Free weights force you to use more stabilizer muscles to balance the weight. This can help you to build more overall strength, because the stabilizer muscles are crucial for major muscles groups to produce the most force.


Research has shown that exercises, such as the free-weight squat, burn about 50% more calories than machine exercises, such as the leg press.

Stronger stabilizers equal better lifts, which equal bigger muscles. Machines also have their advantages. In fact, research shows that machines can build strength as efficiently as free weights.

Free Weights include dumbbells, barbells, kettlebells, and anything else you can pick up and hold. They make your body work against gravity to pick up the object.

For certain exercises, you may need a bench to sit or lie on, or other equipment such as a squat cage to conveniently and safely work with the weight.

Weight Machines

Machines include anything that you sit in, or on, while you pull or push a lever through a specific range of motion.

For example, a leg extension machine or a chest press machine. Typically you’re holding onto handles that use pulleys to lift weights from a stack; you put a pin into the stack to select how much weight you will work with.


The fact that machines use less stabilizer muscles is also a benefit, because it helps you focus more on the targeted muscle.

One study from Illinois State University (Normal) reported that when subjects performed free-weight bench presses, they used more front- and middle-delt muscles than during machine bench presses.

The researchers reasoned that this is likely due to the need for the deltoid muscles to stabilize the shoulder joints to balance the bar when pressing a barbell.

Because the machine is on a fixed path, the shoulders don’t need to stabilize the shoulder joints. Less involvement from the delts means you can place focus more on the pecs for greater muscle growth.

Easy to Learn with Machines

Before you rush out and pick up the nearest barbell, remember that you need to know how to work those things! Good form is essential to prevent injury.

If you try to deadlift too much weight, and you don’t know how to keep your back straight, you could hurt your back. You really need a trainer or an experienced workout buddy to help you learn the right way to lift.

However, this ultimate guide to weight machines vs. free weights is great and have different benefits.


As far as the belief that free-weight exercises will make you stronger than machine exercises, there is research that actually disproves this.

Valdosta State University (Georgia) researchers found that when subjects trained on a free-weight bench press or a machine bench press for 10 weeks, both groups increased their strength by about 10% on the free-weight bench press, which was used to determine the subjects’ strength both before and after the 10-week study.

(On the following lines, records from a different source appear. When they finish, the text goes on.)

Surrogate-model predictions for materials that may not exist (not first-principles results).

With ML-r²SCAN+rVV10 shifted to the HSE06 gap, we obtain for KTcF2Br8 (P-1) a direct absorption onset at α = 1 μm⁻¹ of 0.85 eV.

Calculations on Na2LiSc3Zn6S12 (P2/m) with ML-r²SCAN shifted to the HSE06 gap yield a direct absorption onset at α = 1 μm⁻¹ of 3.20 eV.

With ML-r²SCAN+rVV10 shifted to the HSE06 gap, we obtain for Cs2NiS2 (Ibam) a direct absorption onset at α = 1 μm⁻¹ of 3.02 eV.

With ML-r²SCAN+rVV10 shifted to the HSE06 gap, we obtain for BBr2Cl (Amm2) a direct absorption onset at α = 1 μm⁻¹ of 5.46 eV.

Calculations on Ti3Ni4As4 (I-42m) with ML-r²SCAN shifted to the HSE06 gap yield a direct absorption onset at α = 1 μm⁻¹ of 1.55 eV.

Calculations on CrVF7 (Imma) with ML-r²SCAN+U shifted to the HSE06 gap yield a direct absorption onset at α = 1 μm⁻¹ of 3.39 eV.

Calculations on Ba2RhTeO6 (R-3m) with ML-r²SCAN shifted to the HSE06 gap yield a direct absorption onset at α = 1 μm⁻¹ of 1.86 eV.

With ML-r²SCAN shifted to the HSE06 gap, we obtain for Ra2H3Cl (P-3m1) a direct absorption onset at α = 1 μm⁻¹ of 3.77 eV.

Calculations on K6SbH12C8ClO7 (Ima2) with ML-r²SCAN+rVV10 shifted to the HSE06 gap yield a direct absorption onset at α = 1 μm⁻¹ of 4.58 eV.

With ML-r²SCAN+U shifted to the HSE06 gap, we obtain for FeSb3O6 (P63/mmc) a direct absorption onset at α = 1 μm⁻¹ of 2.58 eV.

Calculations on C19H15FS2 (P-1) with ML-r²SCAN+rVV10 shifted to the HSE06 gap yield a direct absorption onset at α = 1 μm⁻¹ of 2.99 eV.

With ML-r²SCAN+rVV10 shifted to the HSE06 gap, we obtain for HoGaIBr7 (P21/c) a direct absorption onset at α = 1 μm⁻¹ of 3.02 eV.

With ML-r²SCAN shifted to the HSE06 gap, we obtain for LiNa(O2)3 (P-1) a direct absorption onset at α = 1 μm⁻¹ of 1.72 eV.

Calculations on V3O4F2 (P21) with ML-r²SCAN+U shifted to the HSE06 gap yield a direct absorption onset at α = 1 μm⁻¹ of 1.72 eV.

With ML-r²SCAN shifted to the HSE06 gap, we obtain for Tl3Ga5O12 (P21) a direct absorption onset at α = 1 μm⁻¹ of 2.37 eV.

Calculations on RbWOBr4 (C2/m) with ML-r²SCAN shifted to the HSE06 gap yield a direct absorption onset at α = 1 μm⁻¹ of 1.67 eV.

Calculations on LiMgAlH6 (R3) with ML-r²SCAN shifted to the HSE06 gap yield a direct absorption onset at α = 1 μm⁻¹ of 5.27 eV.

With ML-r²SCAN+rVV10 shifted to the HSE06 gap, we obtain for HgC4Te3H5Cl2 (P21/m) a direct absorption onset at α = 1 μm⁻¹ of 2.12 eV.

Calculations on ScCl3 (Fd-3m) with ML-r²SCAN shifted to the HSE06 gap yield a direct absorption onset at α = 1 μm⁻¹ of 5.20 eV.

With ML-r²SCAN+rVV10 shifted to the HSE06 gap, we obtain for CaSr2Te3 (P-3m1) a direct absorption onset at α = 1 μm⁻¹ of 3.23 eV.

Calculations on Mg3Cu2Br8 (C2/m) with ML-r²SCAN+rVV10 shifted to the HSE06 gap yield a direct absorption onset at α = 1 μm⁻¹ of 4.04 eV.

Calculations on Rb2ScPuSe4 (P2/m) with ML-r²SCAN+rVV10 shifted to the HSE06 gap yield a direct absorption onset at α = 1 μm⁻¹ of 2.24 eV.

With ML-r²SCAN shifted to the HSE06 gap, we obtain for Sr2Bi2CuZnF14 (C2/c) a direct absorption onset at α = 1 μm⁻¹ of 6.00 eV.

With ML-r²SCAN shifted to the HSE06 gap, we obtain for Mg2(O2)F5 (Cmmm) a direct absorption onset at α = 1 μm⁻¹ of 1.86 eV.

Calculations on Ba3LaLu2Ag3S9 (P-1) with ML-r²SCAN shifted to the HSE06 gap yield a direct absorption onset at α = 1 μm⁻¹ of 3.02 eV.

With ML-r²SCAN shifted to the HSE06 gap + spin-orbit coupling, we obtain for Ca2AgF6 (P-1) a direct absorption onset at α = 1 μm⁻¹ of 2.75 eV.

Calculations on DyNbO4 (I41md) with ML-r²SCAN shifted to the HSE06 gap yield a direct absorption onset at α = 1 μm⁻¹ of 4.80 eV.

With ML-r²SCAN+rVV10 shifted to the HSE06 gap, we obtain for RbK4CuO2Se (P4/mmm) a direct absorption onset at α = 1 μm⁻¹ of 3.09 eV.

With ML-r²SCAN shifted to the HSE06 gap, we obtain for AgAc4InO8 (P1) a direct absorption onset at α = 1 μm⁻¹ of 3.60 eV.

With ML-r²SCAN+rVV10 shifted to the HSE06 gap, we obtain for SrCaHgP2 (Cmc21) a direct absorption onset at α = 1 μm⁻¹ of 1.35 eV.

Calculations on CuSi3SbSeO7 (P21) with ML-r²SCAN shifted to the HSE06 gap yield a direct absorption onset at α = 1 μm⁻¹ of 3.44 eV.

With ML-r²SCAN+U shifted to the HSE06 gap, we obtain for BiFe2AlO6 (C2/c) a direct absorption onset at α = 1 μm⁻¹ of 3.65 eV.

Do not avoid machine exercises, always employ as many training tools as possible to maximize your results. That means using both free weights and machines. Focus on free weights earlier in your workout, and then, as your stabilizer muscles fatigue, go with machines later in the workout.

This method allows you to continue working the target muscle with maximum intensity without the stabilizer muscles holding back your training.

I also like machines if I’m doing an “easy” day at the gym, or if I’m having trouble working up the gumption to do a really tough exercise.